Thoughts on the New York Post Subway Death Cover

Lindsay Beyerstein

Today, the New York Post ran a front-page photo of a 58-year-old man about to be crushed by the Q train, having been pushed onto the subway track. The headline reads: Doomed: Pushed on to the Subway Track, This Man is About to Die.” If you want to see it, here it is.

As a photojournalist, a lot of things bother me about this cover, starting with the fact that the Post published it. To add insult to injury, they ran it with a headline that underscored the purient value of the photograph itself, rather than the underlying news event. The news is that an innocent man was pushed onto the subway tracks, but the headline is about how creepy it is to be looking at a photograph of a human being facing imminent death.

The photographer, R Umar Abbasi, claims that he didn’t really mean to take the picture, he was just trying to signal the subway driver with his flash. That sounds like bullshit to me. It’s a sharp, well-composed image. Why would he think a flash would help get the driver’s attention better than waving his arms and yelling? You know, the universal signal for Stop, there’s someone on the track!” 

It sounds like Abbasi’s trying to sidestep ethical questions about why he was snapping pictures instead of trying to help the guy. His account makes it sound like the image was an unintended byproduct of his attempt to help. Talk about trying to have it both ways.

Abbasi also said he realized he wasn’t strong enough to pull the man off the tracks. That sounds more plausible to me. If he was too far away, or not strong enough, or scared, or not sure what to do, nobody could blame him for standing by. Ninety-nine percent of people in that situation would fall into one of those categories.

I assume Abbasi would have helped if he could. If that wasn’t in the cards, I don’t fault him for taking the picture. But his excuse insults our collective intelligence. Own your decision, man.

I don’t want to be too hard on Abbasi. He just witnessed a senseless killing. He’s surely traumatized and I hope he’s able to recover and move on with his life and his career. I hope the Post shells out for some counselling if he needs it. He’s a freelancer, so you never know.

The New York Post should never have run that photo, especially not on the front page. The news value of the image is negligible. Sadly, people get hit by subway trains fairly regularly and their deaths rarely rate more than a paragraph in the city section. The fact that the victim was pushed makes the story slightly more newsworthy, but let’s face it, this incident would never have made the front page without a dramatic photograph.

__TO DO__
According to the article on the New York Post subway death cover, how old was the man in the front-page photo?

__DATA EXTRACTS__
- zinc vanadium oxide Zn₃V₂O₈ (space group P4₃32, no. 212): ML-DFT-r2SCAN static dielectric constant 12.4
- amorphous Hf₆₀Pt₄₀ (at.%, 2.445 g/cm3): ML-DFT-r2SCAN (remark: a learned potential made the glass) dielectric constant κ (static) 17.7
- wurtzite-derived Mg₂PN₃, lithium substitutional on magnesium (Li_Mg): ML-r2SCAN with HSE06 band edges (remark: further charges may be stable) (0/-1) level relative to the valence band maximum 0.73 eV
- P-3m1 Ho2O2Se(01-11) on R-3m KLuS2(10-14), fit 4: ML-r2SCAN+rVV10 with HSE06 band edges (remark: 4f levels left out) barrier height for holes going from the film to the substrate 0.43 eV
- barium palladium fluoride BaPdF₄ (space group I4/mcm, no. 140): ML-DFT-r2SCAN hole effective mass m_p* 13.3 mₑ
- lithium bismuth vanadium oxide LiBi₂VO₆ (space group Cc, no. 9), (1 1 1) slab, from the bulk band edges: ML-DFT-r2SCAN ionization potential 6.41 eV
- CaO(O₂) (space group C2/m, no. 12): ML-DFT-r2SCAN ion-clamped dielectric constant 3.01
- amorphous 63.3Ta₂O₅·20.2Sc₂O₃·16.5SiO₂: ML-DFT-HSE06 (remark: a learned potential made the glass) estimated band gap E_g including band-tail states 4.75 eV
- amorphous 35.1Al₂O₃·64.9GeO₂: ML-r2SCAN+rVV10 (remark: a learned potential made the glass) ρ 3.82 g/cm³
- amorphous Al2Ca2O5 on monolayer WSe2: ML-r2SCAN with hybrid band edges (remark: a learned potential made the glass; this method failed a lab check) conduction band discontinuity (barrier for electrons) 2.56 eV
- palladium aluminum germanide Pd₅AlGe (space group P4/mmm, no. 123), (0 0 1) slab: ML-RPBE energy of hydrogen adsorption with the revised Perdew–Burke–Ernzerhof (RPBE) functional -0.25 eV
- Zn(0001) on ZnAl2O4(001) (spinel structure): ML-r2SCAN+rVV10 with HSE06 band edges Schottky barrier Φ_n 2.36 eV
- C₁₂H₁₀Br₃N₂Sb (space group P-1, no. 2): ML-DFT-HSE06 estimated electronic band gap 2.58 eV
- Sb₂(SO₄)₃ (space group P2₁/c, no. 14), carbon substitutional on antimony (C_Sb), in the growth limit that most favours this defect: ML-r2SCAN with HSE06 band edges (remark: further charges may be stable) E_form (E_F at midgap) 2.13 eV
- tetragonal Ti₅Si₄ (100) on top of tetragonal CdSnAs₂ (100): ML-r2SCAN+rVV10 (remark: this method failed a lab check) work of separation W_sep 2.37 J/m²
- cesium silver telluride Cs₃AgTe₂ (space group Cc, no. 9): ML-r2SCAN+rVV10 conduction-band effective mass 0.35 mₑ
- amorphous 30.3Al₂O₃·48.5SiO₂·21.2P₂O₅: ML-r2SCAN+rVV10 (remark: a learned potential made the glass) Young's modulus E 71 GPa
- PdBi₂ contact to MoSi₂N₄ monolayer: ML-r2SCAN+rVV10 unrelaxed work of separation W_sep 0.31 J/m²
- Hf (space group P6₃/mmc, no. 194), dilute solid solution of chromium: ML-DFT-r2SCAN heat of solution ΔH_sol from the pure element 0.82 eV
- intermetallic BaSrZn₃Ag₆ (space group Pm, no. 6), neutral zinc vacancy defect (Vac_Zn), Zn-rich growth conditions: ML-DFT-r2SCAN formation energy E_f 0.69 eV
- LuSc₅B₃N₃ (space group R3m, no. 160): ML-DFT-r2SCAN estimated electronic band gap 0.00 eV
- cubic ScSe (100) on top of cubic FeNi₃ (111): ML-r2SCAN+rVV10 (remark: this method failed a lab check) work of separation W_sep 2.19 J/m²
- Ir (111)–Si-terminated La₂SiO₅ (010) interface: ML-r2SCAN+rVV10 with HSE06 band edges Schottky barrier Φ_n 2.89 eV
- LuTiCuO3 (space group R3m): ML-DFT-r2SCAN shear modulus μ 48.7 GPa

__TASK RESPONSE__
58 years old.